JOH 20:28 Thomas answered and said to Him, "My Lord
and my God!"
JOH 20:29 Jesus said to him, "Because you have seen
Me, have you believed? Blessed are they who did not see, and yet
believed."
I am certainly not suggesting
that the true life of faith
does not bring with it a deep inner awareness of the presence and reality of our God,
because it most certainly does.
But what I’ve come to realize
is that the goals of the life of faith
are so very different from what I once thought they were.
The work God is seeking to accomplish within us
is so different from what I once understood it to be.
I have spent too much of my Christian life
like a man at a rifle range
with a scope that’s pointing the wrong direction,
wondering why I never seem to hit what I’m aiming at.

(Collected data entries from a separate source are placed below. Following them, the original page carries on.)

an ML model of a dielectric-dependent hybrid+SOC gives the junction between La0.5Bi0.5Al0.25Sc0.75O3 and NaSbO3, strained to BaGeO3 (001) (remark: this method failed a lab check) a hole barrier from the first layer into the second of 1.6 eV.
Estimates, from a fitted model

# ML-estimated stiffness coefficient C44 [GPa]; ML-estimated bulk modulus [GPa]
HoNi2P2C, 79, 165
NaTa4IO13, 59, 133
PH3, 1.98, 4.73
NbInS4, 20.4, 45.8
Al0.1In0.9PS4, 21.9, 23.9
Ga2Si3Ni3S12, 22.4, 49.8
Ca3Al1.95Ga0.05Ge3O12, 92, 157
Ni0.38Cu0.62, 87, 157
At the ML-r²SCAN level, boehmite (aluminium oxide hydroxide) (Cmc21) shows an elastic tensor component C44 of 62.3 GPa.
According to ML-r²SCAN+U and HSE06, hexagonal Cs3OCl (P63/mmc) has a reflectivity below the band gap of 0.069.
At the ML-r²SCAN+rVV10 shifted to the HSE06 gap level, MgSe (F-43m) shows a n(589 nm) of 2.16.
At the ML-r²SCAN level, hexagonal TiReAs (P-62m) shows a DOS at the Fermi level of 0.561 per eV per atom.
According to ML-r²SCAN, orthorhombic Si2SbOsRhW (Pnma) has an ε_2 at 1 eV excluding the intraband (Drude) term of 18.2.
According to ML-r²SCAN shifted to the HSE06 gap, Sb4Sn3O12 (P-1) has a limiting efficiency of a 0.5-micrometre-thick solar cell based on the direct absorption spectrum of 0.8 %.
According to ML-r²SCAN+U, BaNiF4 (P21/c) has a Debye temperature from the mean phonon frequency of 455 K.
At the ML-r²SCAN level, orthorhombic Hf9Si12Se2S (F222) shows a total DOS at the Fermi energy of 0.242 per eV per atom.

Compound, Space group, Case, Functional, Remark, Result
BaMnB4, R-3, -, ML-DFT-r2SCAN, -, modulus of rigidity (G) 87 GPa
HgIn4Sb4Te, R3m, "point defect Ni_In, in the growth regime where the defect forms most readily", ML-r2SCAN+rVV10 with HSE06 band edges, further charges may be stable, formation energy for E_F in the middle of the band gap 1.90 eV
CaSc2VAg2Te6, P-1, -, ML-r2SCAN+rVV10, -, estimated band gap 0.60 eV
ordered NiSn0.75Si0.25(102) surface, P21/m, -, ML-DFT-r2SCAN, -, r²SCAN adsorption energy of H -0.55 eV
Mn4Sb3RuPb8O32, P1, "neutral point defect V_O, O-rich conditions", ML-DFT-r2SCAN, -, E_f 0.76 eV
"amorphous germanium-tellurium-selenium (8 at.% Ge, 41 at.% Te and 51 at.% Se)", -, -, ML-r2SCAN+rVV10, a learned potential made the glass, E-modulus 16.3 GPa
R-3m Sr3P2O8(0001) on I-4 ZnAl2Te4(100), -, -, ML-r2SCAN+rVV10 with HSE06 band edges, -, valence-band offset (Sr3P2O8 minus ZnAl2Te4) 0.47 eV
LaNbGa3(10-10) surface, P63/mmc, -, ML-DFT-r2SCAN, -, surface energy 1.31 J m⁻²
Sr7SnN6, Pbcn, -, ML-DFT-r2SCAN, -, ΔH_f -0.71 eV per atom
GeCdTe2, R3m, "Ge migration by the vacancy mechanism, charge: 2, path: the easiest", ML-HSE06 on a learned potential's paths, -, migration energy 1.14 eV
CaBe2Sb2, P-3m1, point defect Sb_i, ML-DFT-HSE06, further charges may be stable, (0/-) thermodynamic transition level above the valence band edge 0.27 eV
"AgV/amorphous HfO2, with 4.5 O/nm² at the interface", -, -, ML-DFT-r2SCAN, a learned potential made the glass; this method failed a lab check, WF_eff 4.30 eV
junction between Cd0.25Mg0.75S0.9375Se0.0625 and ZnSe on GaAs(001), -, -, ML-HSE06 with spin–orbit coupling, this method failed a lab check, conduction-band offset (ZnSe minus Cd0.25Mg0.75S0.9375Se0.0625) -0.11 eV
Ag5PSe6, C2/m, -, ML-DFT-r2SCAN, -, Drude plasma frequency 3.05 eV
CuFe2GeC2O4F12(10-1) surface, C2/c, -, ML-r2SCAN+rVV10, -, ionization energy 8.46 eV
ZnSeO3(101) surface, Pnma, -, ML-DFT-r2SCAN, -, surface energy 0.39 J m⁻²
interface between Cd and ZnTe(110), -, -, ML-DFT-r2SCAN, -, interfacial energy σ 0.26 J m⁻²
V12Zn3Cu10O37, I4/mmm, -, ML-r2SCAN+U, -, estimated band gap 0.17 eV
Rb2Se, Fm-3m, point defect V_Rb, ML-r2SCAN+rVV10 with HSE06 band edges, further charges may be stable, (0/-) thermodynamic transition level above the valence band edge 1.18 eV
Ti13Nb4O4Rb15(0001) surface, P-3m1, -, ML-RPBE, -, ΔE_H (RPBE) -0.25 eV
RaInON, Pca21, -, ML-DFT-r2SCAN, without LO-TO splitting, ω_max(Γ) 596 cm⁻¹
GaAs/Si0.75Ge0.25 on Si0.25Sn0.75(001), -, -, ML-HSE06 with spin–orbit coupling, this method failed a lab check, valence-band offset (GaAs minus Si0.75Ge0.25) -0.08 eV
Mn13Ge2, P-1, "neutral point defect V_Ge, Ge-rich conditions", ML-DFT-r2SCAN, -, E_f 1.96 eV
AgGeScO3, P63, -, ML-DFT-HSE06, -, high-frequency dielectric constant 4.83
Estimates, from a fitted model

# ML-estimated mean atomic volume [Å³/atom]; ML-estimated room-temperature thermal conductivity [W/(m K)]; ML-estimated hardness H [HV]; ML-estimated Debye temperature Θ_D [K]; ML-estimated bulk modulus B [GPa]
Gd2Pd: 25.9, 7.8, 196, 175, 60
Ce0.92Bi0.08O2: 13.60, 7.4, 855, 429, 195
FeMnO3: 10.22, 6.5, 925, 532, 176
As2S5Se2: 25.3, 1.8, 55, 170, 11.9
Ba2F7Rh: 15.47, 1.4, 267, 264, 53
Sm7NaFe2O14: 13.38, 2.2, 832, 411, 149
KP3Sn3: 27.6, 2.0, 231, 222, 26.6
CdO7P2Zn: 11.71, 2.5, 583, 432, 94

## Ga(010) on an orthorhombic perovskite-structured LaInO₃(001) substrate
ML-r²SCAN+rVV10 with HSE06 band edges results
Schottky barrier Φn: 1.2 eV

## Pb(111) on an antifluorite-structured Li₂O(111) substrate
ML-r²SCAN+rVV10 with HSE06 band edges results
Schottky barrier Φn: 5.0 eV

## In(101) on an orthorhombic perovskite-structured NaTaO₃(001) substrate
ML-r²SCAN+rVV10 with HSE06 band edges results
Schottky barrier Φn: 0.0 eV

## Au(111) on an A-type sesquioxide-structured La₂O₃(0001) substrate
ML-r²SCAN+rVV10 with HSE06 band edges results
Schottky barrier Φn: 3.2 eV

## Cu(001) on Y2Si2O7(111) (thortveitite structure)
ML-r²SCAN+rVV10 with HSE06 band edges results
Schottky barrier Φn: 2.4 eV

## Rh(111) on an orthorhombic perovskite-structured SrSnO₃(001) substrate
ML-r²SCAN+rVV10 with HSE06 band edges results
Schottky barrier Φn: 0.6 eV

## Ta(110) on a Ti-terminated orthorhombic perovskite-structured CaTiO₃(010) substrate
ML-r²SCAN+rVV10 with HSE06 band edges results
Schottky barrier Φn: 0.3 eV

## Ta(110) on a scheelite-structured SrMoO₄(001) substrate
ML-r²SCAN+rVV10 with HSE06 band edges results
Schottky barrier Φn: 0.7 eV

## RuAl(110) on a β-NaFeO2-structured MgSiN₂(100) substrate
ML-r²SCAN+rVV10 with HSE06 band edges results
Schottky barrier Φn: 3.2 eV

## V(110) on BaO-ended BaSnO3(001) (cubic perovskite structure)
ML-r²SCAN+rVV10 with HSE06 band edges results
Schottky barrier Φn: -0.7 eV

## TiAl(101) on a zircon-structured YVO₄(110) substrate
ML-r²SCAN+rVV10 with HSE06 band edges results
Schottky barrier Φn: 0.3 eV

## Pd(111) on a zircon-structured YVO₄(110) substrate
ML-r²SCAN+rVV10 with HSE06 band edges results
Schottky barrier Φn: 0.8 eV

## V(110) on AlPO4(10−12) (berlinite structure)
ML-r²SCAN+rVV10 with HSE06 band edges results
Schottky barrier Φn: 2.8 eV

## Cr(110) on an orthorhombic perovskite-structured LaGaO₃(120) substrate
ML-r²SCAN+rVV10 with HSE06 band edges results
Schottky barrier Φn: 1.8 eV

## Y(0001) on a β-YF3-structured YF₃(010) substrate
ML-r²SCAN+rVV10 with HSE06 band edges results
Schottky barrier Φn: 2.6 eV

## V(110) on a trigonal boria-structured B₂O₃(011̄1) substrate
ML-r²SCAN+rVV10 with HSE06 band edges results
Schottky barrier Φn: 3.2 eV

## Li(110) on a rhombohedral perovskite-structured LaAlO₃(101̄4) substrate
ML-r²SCAN+rVV10 with HSE06 band edges results
Schottky barrier Φn: 0.6 eV

## Ti(0001) on a SrO-terminated cubic perovskite-structured SrTiO₃(001) substrate
ML-r²SCAN+rVV10 with HSE06 band edges results
Schottky barrier Φn: 0.0 eV

## Ru(0001) on a rhombohedral trifluoride-structured AlF₃(112̄0) substrate
ML-r²SCAN+rVV10 with HSE06 band edges results
Schottky barrier Φn: 2.3 eV

## Ni(001) on a C(111) (diamond type) substrate
ML-r²SCAN+rVV10 with HSE06 band edges results
Schottky barrier Φn: 4.0 eV

## RuAl(110) on a monoclinic tungsten trioxide-structured WO₃(1̄01) substrate
ML-r²SCAN+rVV10 with HSE06 band edges results
Schottky barrier Φn: 0.0 eV

## NiAl(110) on LaGaO3(120) (orthorhombic perovskite structure)
ML-r²SCAN+rVV10 with HSE06 band edges results
Schottky barrier Φn: 2.1 eV

## Ru(0001) on a SrO-terminated cubic perovskite-structured SrTiO₃(001) substrate
ML-r²SCAN+rVV10 with HSE06 band edges results
Schottky barrier Φn: 1.3 eV

## Pb(111) on an olivine-structured BeAl₂O₄(100) substrate
ML-r²SCAN+rVV10 with HSE06 band edges results
Schottky barrier Φn: 4.9 eV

amorphous 81.7SiO$_{2}$·11.2Li$_{2}$O·7.1Al$_{2}$O$_{3}$
functional: ML-r²SCAN with HSE06's shift
remark: a learned potential made the glass; this method failed a lab check
predicted Tauc bandgap E$_{g}$: 7.01 eV

V$_{2}$B$_{5}$As$_{3}$O$_{20}$ (P$\bar{1}$)
functional: ML-r²SCAN+rVV10
E$_{form}$: -2.06 eV atom⁻¹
According to ML-r²SCAN shifted to the HSE06 gap, Sr$_3$USc$_2$As$_6$ (C2/m) has an efficiency of an ideal solar cell 0.5 μm thick by direct absorption of 26 %. At the ML-r²SCAN shifted to the HSE06 gap level, Li$_4$In$_3$RhO$_8$ (R$\bar{3}$m) shows an efficiency of an ideal solar cell 0.5 μm thick by direct absorption of 0 %.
1. ScGaRh2S6 (space group P21/m, no. 11): ML-r2SCAN shear elastic modulus 34 GPa
2. Pt5Ga3 on AlGaN2(0001): ML-r2SCAN areal energy density of the interface 1.2 J m⁻²
3. largely disordered La3N gate on a-ZrO2, with 2 interfacial O atoms per nm²: ML-r2SCAN (remark: a learned potential made the glass) unrelaxed W_ad 4.4 J m⁻²
4. La2Ni3CuSi4 (space group P-4m2, no. 115): ML-r2SCAN bulk modulus B 128 GPa
5. amorphous SiO2/HfO2 with an oxide layer of 75% Sc and 25% Ge: ML-r2SCAN (remark: a learned potential made the glass; this method failed a lab check; the HfO2 is largely crystalline) V_t shift -0.12 V
6. Ba4MgTiNb2O12 (space group R-3m, no. 166): ML-r2SCAN bulk modulus B 145 GPa
7. Al3W gate on a-Al2O3: ML-r2SCAN (remark: a learned potential made the glass) unrelaxed W_ad 1.5 J m⁻²
8. amorphous Zn75C18Al7 oxide: ML-r²SCAN+rVV10 (remark: a learned potential made the glass) Young's modulus E 84 GPa
9. Cmcm YGe(001) on F-43m YNiSb(100): ML-r²SCAN+rVV10 (remark: this method failed a lab check) work per unit area to separate the interface into two free surfaces 2.0 J m⁻²
10. TiCu on Si(110), with segregated Au: ML-r2SCAN areal energy density of the interface -0.2 J m⁻²
11. Sr3TiN3H (space group P-1): ML-r²SCAN+rVV10 formation enthalpy -1.2 eV atom⁻¹
12. a-Al–Ta–Hf–O (12.7 at.% Al, 12 at.% Ta, 8.7 at.% Hf and 66.6 at.% O): ML-r²SCAN+rVV10 (remark: a learned potential made the glass) E_form -3.3 eV atom⁻¹
13. TbAlB4 (space group P6/mmm), (10-12) surface: ML-r2SCAN work function φ 3.7 eV
14. a-GaTmO3/Si insulator-semiconductor interface: ML-r²SCAN with hybrid band edges (remark: a learned potential made the glass; this method failed a lab check; 4f levels left out) ΔE_c (GaTmO3 relative to Si) 0.7 eV
15. InNb3O8 (space group P21/m, no. 11): ML-r2SCAN optical permittivity ε_opt 5.2
16. Ti29O14N21 (space group R-3): ML-r2SCAN formation enthalpy -2.4 eV atom⁻¹
17. Al16C8SeS7 (space group I-4, no. 82): ML-r²SCANh formation enthalpy -0.7 eV atom⁻¹
18. SnMoO4F2 (space group P21/m, no. 11): ML-r²SCAN+rVV10 bulk modulus B 54 GPa
19. PbHfxTi1−xO3 (x = 0.25)/Sr0.5Ca0.5Sn0.25Ti0.75O3 heterojunction grown on KTaO3(001): an ML model of a dielectric-dependent hybrid+SOC (remark: this method failed a lab check) conduction-band offset (Sr0.5Ca0.5Sn0.25Ti0.75O3 minus PbHf0.25Ti0.75O3) 0.3 eV
20. Ta10Si6N (space group P-31m, no. 162), (10-10) surface: ML-r2SCAN work function φ 4.7 eV
21. GaTi2VO8 (space group P2/c): ML-r²SCAN+rVV10 effective mass of electrons 4 mₑ
22. GaGe2As (space group R3m, no. 160): ML-r²SCAN+rVV10 effective mass of electrons 0.07 mₑ
23. Sr4O(SeO3)Se2 (space group Pm, no. 6), point defect N_O, in the growth that favours it most: ML-r²SCAN with HSE06 band edges (remark: further charges may be stable) defect formation energy with E_F halfway between the VBM and CBM 2.5 eV
24. CuCrAsO6 (space group P42nm): ML-r2SCAN formation enthalpy -1.4 eV atom⁻¹
25. Hg2CdTe3 (space group Imm2): ML-r2SCAN r2SCAN plasma frequency 0.9 eV
26. amorphous Sb70Zr30 oxide: ML-r²SCAN+rVV10 (remark: a learned potential made the glass) density 5.6 g/cc
27. ErCuS2 (space group Pnma, no. 62), point defect Mg_Cu: ML-r²SCAN with HSE06 band edges (remark: further charges may be stable; 4f levels left out) (+1/0) level relative to the valence band maximum 2.6 eV
28. Mg6Nb6Al3Ru (space group Cmcm, no. 63): ML-r2SCAN intraband plasma frequency 3.1 eV
29. BaSiSeO6 (space group P312, no. 149): ML-r2SCAN optical dielectric constant calculated with r2SCAN 3.3
30. Na8Li9Fe4O16 (space group P1): ML-r²SCAN+U hole effective mass 19 mₑ
31. ScGa7O12 (space group P-1, no. 2), (110) surface: ML-r2SCAN VBM depth below vacuum 7.1 eV
32. Re(0001)/single-layer phosphorene junction: ML-r²SCAN+rVV10 work per unit area to rigidly separate the interface 3.8 J m⁻²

Output of a DFT surrogate (not first-principles results).

We ran ML-r2SCAN+D3 on amorphous Si18Ge19Se56Te7 (remark: a learned potential made the glass) and found that its estimated Eg (without band tails) is 1.77 eV.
ML-DFT-r2SCAN gives Tb3MnB7 in Cmcm a compression modulus of 160 GPa.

I once thought great men and women of faith
would generate some sort of spiritual aura,
and emanate the power and presence of God.
I’d met a few men like that
and wondered how long it would take
to become like one of them.
But now, after more than 35 years in my own walk with the King,
I see it all so differently.
I know now that many of those I was so impressed with when I was younger
were not men of faith at all.
They were simply men who had discovered how to use the world of religion
to create a following for their own flesh-based goals.
You see,
the true walk of faith
does not create an image.
It does not create and aura.
True faith,
the real thing,
the real working of God Himself within the life of an individual
will produce three things.
1. A growing personal love for God.
2. A growing practical trust in what He has said.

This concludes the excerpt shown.